I tried the problem for small values of $f(2)$ and here are the results (I will skip some of the proofs as they have been proved before in this site):
-
$f(2)=1$: Since $f(1)<f(2)=1$, there cannot exist the function.
-
$f(2)=2$: In this case, $f(n)=n\ \forall n\in\mathbb N$.
(Proof) -
$f(2)=3$: We have $f(3^2)>f(2^3)=27$ or $f(3)>5$ and $f(3^8)<f(2^{13})=3^{13}$ or $f(3)<6$. Since $5<f(3)<6$, the function cannot exist.
-
$f(2)=4$: In this case, $f(n)=n^2\ \forall n\in\mathbb N$.
(Proof)
So we have found two values of $k$. What are the other values? Are they the set of odd numbers or powers of $2$? How to prove in general?
Best Answer
The only completely multiplicative increasing functions $\mathbb{N} \to \mathbb{N}$ are of the form $f(n) = n^j$ for some positive integer $j$.

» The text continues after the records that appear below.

We ran DFT-PBEsol on Ac2 Te6 Tl3 Y1 (#12) (biaxial ε<sub>∥</sub> = -1%, (010) plane) and found that its volume is 36.1 Å³ per atom. We ran DFT (LDA) on CaHgO2 (R-3m) and found that its formation energy is -2.05 eV per atom. When bismuth sulfide (Bi<sub>2</sub>S<sub>3</sub>) (#167) (uniaxial [0001] strain of +1.6%, laterally clamped) is calculated with DFT-r2SCAN, the energy relative to the unstrained cell is 1.451 meV/atom and the uniaxial stress, positive in tension is 1.032 GPa. When Ag3 Si1 (#65) is calculated with BEEF-vdW, the bulk modulus is 80 GPa. When Rh1 Te1 Y1 (#216) (biaxial ε<sub>∥</sub> = -1.6%, (111) plane) is calculated with TM, the energy relative to the unstrained cell is 6.738 meV/atom and the mean in-plane stress, positive in tension is -3.000 GPa. We ran DFT (LDA) on Ge3 O8 Sn1 (#65) and found that its theoretical band gap is 1.42 eV. We ran DFT-HSE06 on Fr2AsCl5 (I4mm) and found that its theoretical band gap is 4.19 eV. When Al1 Mg1 Rh1 (#189) is calculated with DFT-PBEsol, the bulk modulus is 114 GPa. When Mn1 O8 Sn2 Ti1 (#71) is calculated with DFT-PBEsol, the transverse speed of sound in a polycrystal is 4.053 km/s and the elastic Debye temperature is 606.8 K. When TaW4 (R-3m) (+2% biaxial strain in the (11-20) plane) is calculated with DFT-r2SCAN, the lowest optical phonon at the zone centre (negative if imaginary) is 156.5 cm⁻¹. We ran DFT-HSE06 on Ruddlesden–Popper Sr<sub>3</sub>Ti<sub>2</sub>O<sub>7</sub> (biaxial ε<sub>∥</sub> = +0.8%, (001) plane) and found that its theoretical smallest direct gap is 3.699 eV. When Ru3Al2Sn (P-3m1) (on the lattice of Fe3Al2Sn) is calculated with DFT (LDA), the density of states within about 0.2 eV of the Fermi level is 0.522 states/eV per atom. We ran MACE-MPA-0+D3(BJ) (machine-learned potential) on S1 Se5 Sn3 (#146) and found that its shear modulus (Hill average) is 17.65 GPa, its Young's modulus (Hill average) is 43.85 GPa, its elastic constant C11 is 97.57 GPa, its elastic constant C12 is 32.55 GPa, its elastic constant C13 is 8.88 GPa and its elastic constant C33 is 24.51 GPa. We ran DFT-PBEsol on CsAuMgTe2 (Cmme) and found that its formation energy is -0.73 eV per atom. When Ag2 Al2 S1 Se2 Te1 (#1) is calculated with DFT (LDA) (remark: doubtful: it includes the strain energy of another functional's geometry), the formation energy is -0.53 eV per atom. We ran AM05 on Al4 Ca1 O8 Sr1 (#6) and found that its energy of mixing from CaAl2O4 and SrAl2O4 in the P21/m structure is 7.362 meV/atom. As measured, unstrained TiB2 (P6/mmm) has a band gap of 0 eV (a metal, no gap). When AlB2-type titanium diboride (#191) (biaxial ε<sub>∥</sub> = -1.2%, (10-10) plane) is calculated with r²SCAN-L, the theoretical band gap is 0.00 eV. We ran r²SCAN-L on Ge2 Nb2 Ta1 Zr1 (#99) and found that its formation energy is -0.47 eV per atom. When cubic perovskite CsYbCl<sub>3</sub> is calculated with DFT-PBEsol (remark: without LO-TO splitting), the highest zone-center phonon is 242 cm⁻¹. When Cd2ZnS3 (P3m1) is calculated with vdW-DF3-opt2, the theoretical smallest direct gap is 1.017 eV. We ran DFT-PBEsol on Pb4 S1 Sr2 Te5 (#12) (keeping the Sr<sub>2</sub>Sn<sub>4</sub>Te<sub>5</sub>S lattice) and found that its lowest optical phonon at the zone centre (negative if imaginary) is 35.68 cm⁻¹. In the lab, Ba2ZrO4 (I4/mmm) shows a volume of 17.16 Å³/atom (diffraction). When Ruddlesden-Popper Ba2ZrO4 (I4/mmm) is calculated with r²SCAN+D3(BJ)-ATM, the volume is 16.8 Å³ per atom. We ran DFT-r2SCAN on SiGe3 (R3m) (+3% biaxial strain in the (0001) plane, other dimensions held) (remark: without LO-TO splitting) and found that its highest zone-center phonon is 392 cm⁻¹. When Fe2 Ru1 Zn3 (#123) (keeping the Fe<sub>2</sub>RuAl<sub>3</sub> lattice) is calculated with SevenNet-l3i5 (machine-learned potential) (remark: without LO-TO splitting), the highest zone-center phonon is 282 cm⁻¹. We ran DFT-r2SCAN on Ti2TaC3 (Immm) and found that its formation energy is -1.01 eV per atom. When Br3 I1 (#2) (3 GPa) is calculated with DFT (LDA), the theoretical band gap is 0.53 eV. When Au1 Mg1 Ta2 (#123) (keeping the Ta<sub>2</sub>AuAl lattice) is calculated with DFT-r2SCAN (remark: doubtful), the resistivity from phonons at 300 K (in the basal plane) is 15.38 μΩ cm, the resistivity from phonons at 300 K (along c) is 34.51 μΩ cm, the electron-phonon coupling constant λ is 0.516 and the electrons' mean free path at 300 K is 6.534 nm. We ran PET-OMat-S+D3(BJ) (machine-learned potential) on InAl7As5Sb3 (R3m) and found that its bulk modulus is 61 GPa. When Cu4 Ga1 Sc1 (#216) is calculated with DFT-HSE06, the formation energy is -0.29 eV per atom. We ran PET-OMat-S (machine-learned potential) on Si4 W3 (#139) (remark: without LO-TO splitting) and found that its highest zone-center phonon is 413 cm⁻¹. When Al1 C4 Ru1 Ti6 (#187) is calculated with SCAN+rVV10 (remark: doubtful: it includes the strain energy of another functional's geometry), the formation energy is -0.88 eV per atom. We ran DFT-PBEsol on Cd1 Cu1 La2 (#38) (remark: without LO-TO splitting) and found that its highest zone-center phonon is 152 cm⁻¹.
Calculated properties

UMoC2 [Pnma], (111) surface by r2SCAN meta-GGA -> work function 3.52 eV
chalcopyrite BeGeAs$_2$, temperature: 300, carriers: electrons, doping: 19 by r2SCAN meta-GGA -> ratio of the best axis's peak power factor with electrons at 300 K by AMSET to the worst axis's at that doping 2.1, peak figure of merit with electrons at 300 K for an assumed lattice 0.63, electrons' deformation potential 1.3 eV, electronic permittivity, as AMSET was given it 11.2, static permittivity, as AMSET was given it 12.2, polar phonon's effective energy 34 meV
tetragonal titanium aluminum silicide TiAl$_2$Si [I$\bar{4}$m2, No. 119] by r2SCAN meta-GGA -> mean surface energy of the equilibrium shape 1.445 J/m², flatness of the equilibrium shape 1, elongation of the equilibrium shape 1.13, sphericity of the equilibrium shape 0.92, formation energy of a 5 nm particle -0.247 eV per atom
tetragonal potassium lithium sulfide KLiS [P4/nmm, No. 129] by TDDFT on the F centre (PBE0, in an embedded cluster) -> mean energy of the F centre's absorption band by TDDFT 2.80 eV, photon energy of the lowest part of the F centre's band by TDDFT 2.618 eV, splitting of the F centre's band by TDDFT 0.27 eV
monoclinic silver zinc fluoride Ag$_3$ZnF$_6$ [P2$_1$/c, No. 14] by r2SCAN meta-GGA -> formation energy -1.63 eV per atom
CdI2-type ZrTe$_2$, (0001) surface by RPBE -> adsorption energy of H by RPBE 0.94 eV, adsorption energy of N by RPBE 0.60 eV, adsorption energy of H less that of N by RPBE 0.341 eV
CrSiTe3 [R-3] by r²SCAN+rVV10 -> exfoliation energy 17.8 meV/Å²
hexagonal scandium iron arsenide Sc$_6$FeAs$_2$ [P$\bar{6}$2m, No. 189] by GGA-PBEsol -> formation energy -0.75 eV per atom
tetragonal calcium ruthenium boride CaRu$_2$B$_2$ [I4/mmm, No. 139], B interstitial by r2SCAN meta-GGA -> binding energy of one added B atom -0.79 eV, volume that one added B atom takes up -8.5 Å³, change of the cell's net moment with one B atom added 0.00 μB
tetragonal barium niobium oxide Ba$_2$Nb$_5$O$_9$ [P4/mmm, No. 123] by r2SCAN meta-GGA -> elongation of the equilibrium shape 1, flatness of the equilibrium shape 1.19, share of the equilibrium shape on its main form of face 40 %, mean surface energy of the equilibrium shape 1.349 J/m², formation energy of a 5 nm particle -2.665 eV per atom, sphericity of the equilibrium shape 0.88
monoclinic copper cadmium gallium selenide CuCdGaSe$_3$ [Cm, No. 8] by HSE06 hybrid DFT -> formation energy -0.65 eV per atom
β-Fe$_2$O$_3$, (111) surface by r²SCAN+U -> adsorption energy of NH3 on a metal or metalloid ion -0.98 eV
tetragonal Fe$_5$GeB$_2$ [I4/mcm, No. 140] by r2SCAN meta-GGA -> shear modulus 114 GPa, Young's modulus 286 GPa
tetragonal In$_2$TeS$_4$ [I4/m, No. 87], (110) surface by r2SCAN meta-GGA -> surface energy 0.25 J/m²
trigonal hafnium tantalum carbide HfTa$_3$C$_2$ [P$\bar{3}$m1, No. 164] by r2SCAN meta-GGA -> shear modulus 137 GPa, Young's modulus 344 GPa
hexagonal LuSiB [P$\bar{6}$m2, No. 187] by r2SCAN meta-GGA -> bulk modulus 141 GPa
orthorhombic calcium zinc arsenide Ca$_2$ZnAs$_2$ [Ibam, No. 72] by r2SCAN meta-GGA -> formation energy -1.13 eV per atom
tetragonal magnesium cadmium telluride MgCd$_4$Te$_5$ [I$\bar{4}$m2, No. 119] by r²SCAN+rVV10 -> density 5.37 g/cm³, energy above competing phases 1 meV/atom, cohesive energy 2.58 eV/atom
rhombohedral Ba-Pt compound Ba$_8$Pt$_5$ [R$\bar{3}$m, No. 166] by r2SCAN meta-GGA -> volume 40.9 Å³ per atom
Hf4CO [P21/c] by r²SCAN, quasi-harmonic to first order -> mean linear thermal expansion at 300 K by r2SCAN 6.7 10⁻⁶/K, mean linear thermal expansion from 300 to 1000 K by r2SCAN 7.5 10⁻⁶/K, mean Grüneisen parameter at 300 K by r2SCAN 1.56, thermal pressure coefficient at 300 K by r2SCAN 3.58 MPa/K
orthorhombic Mn-Fe compound Mn$_3$Fe$_5$ [Cmmm, No. 65] by r2SCAN meta-GGA -> volume 12.3 Å³ per atom
orthorhombic lutetium nickel gallium germanide Lu$_2$Ni$_2$GaGe$_3$ [Immm, No. 71] by r2SCAN meta-GGA -> shear modulus 59 GPa, Young's modulus 152 GPa
tetragonal iron cobalt boride Fe$_2$CoB$_2$ [P4/mbm, No. 127], (201) surface by r2SCAN meta-GGA -> work function 5.09 eV
monoclinic NiGeO$_3$ [C2/c, No. 15], (11$\bar{1}$) surface by r²SCAN+U+rVV10 -> surface energy 1.47 J/m²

To prove this, let $f(2) = 2^w$ for some real number $w$. Then consider $f(k)$.
Suppose that $f(k) > k^w$. In this case, we have $\log_2(f(k)) > w \log_2(k)$ and therefore $\log_2(k) < \frac{\log_2(f(k))}{w}$.
The rational numbers are dense, so take some $a \in \mathbb{N}, b \in \mathbb{N}, b > 0$ such that $\log_2(k) < \frac{a}{b} < \frac{\log_2(f(k))}{w}$.
Then we see that $k^b < 2^a$. Therefore, $f(k)^b = f(k^b) < f(2^a) = f(2)^a = 2^{w \cdot a}$. But we also see that $2^{w \cdot a} < f(k)^b$. Contradiction.
Similarly, suppose $f(k) < k^w$. In that case, we have $\log_2(k) > \frac{\log_2(f(k))}{w}$.
By the density of the rational numbers, we take some $a, b \in \mathbb{N}$, $b > 0$ such that $\frac{\log_2(f(k))}{w} < \frac{a}{b} < \log_2(k)$.
From $\frac{a}{b} < \log_2(k)$, we derive that $2^a < k^b$ and hence that $2^{a \cdot w} = f(2)^a = f(2^a) < f(k^b) = f(k)^b$. From $\frac{\log_2(f(k))}{w} < \frac{a}{b}$, we derive that $f(k)^b < 2^{a \cdot w}$. Again, we have a contradiction.
Therefore, we see that $f(k) = k^w$ for all $k$.
Clearly, we must have $w > 0$ to make $f$ increasing. And since $n^w$ is an integer for all $n$, we see that $w$ must be an integer.
So the answer is that the only possible values of $f(2)$ are the even powers of 2.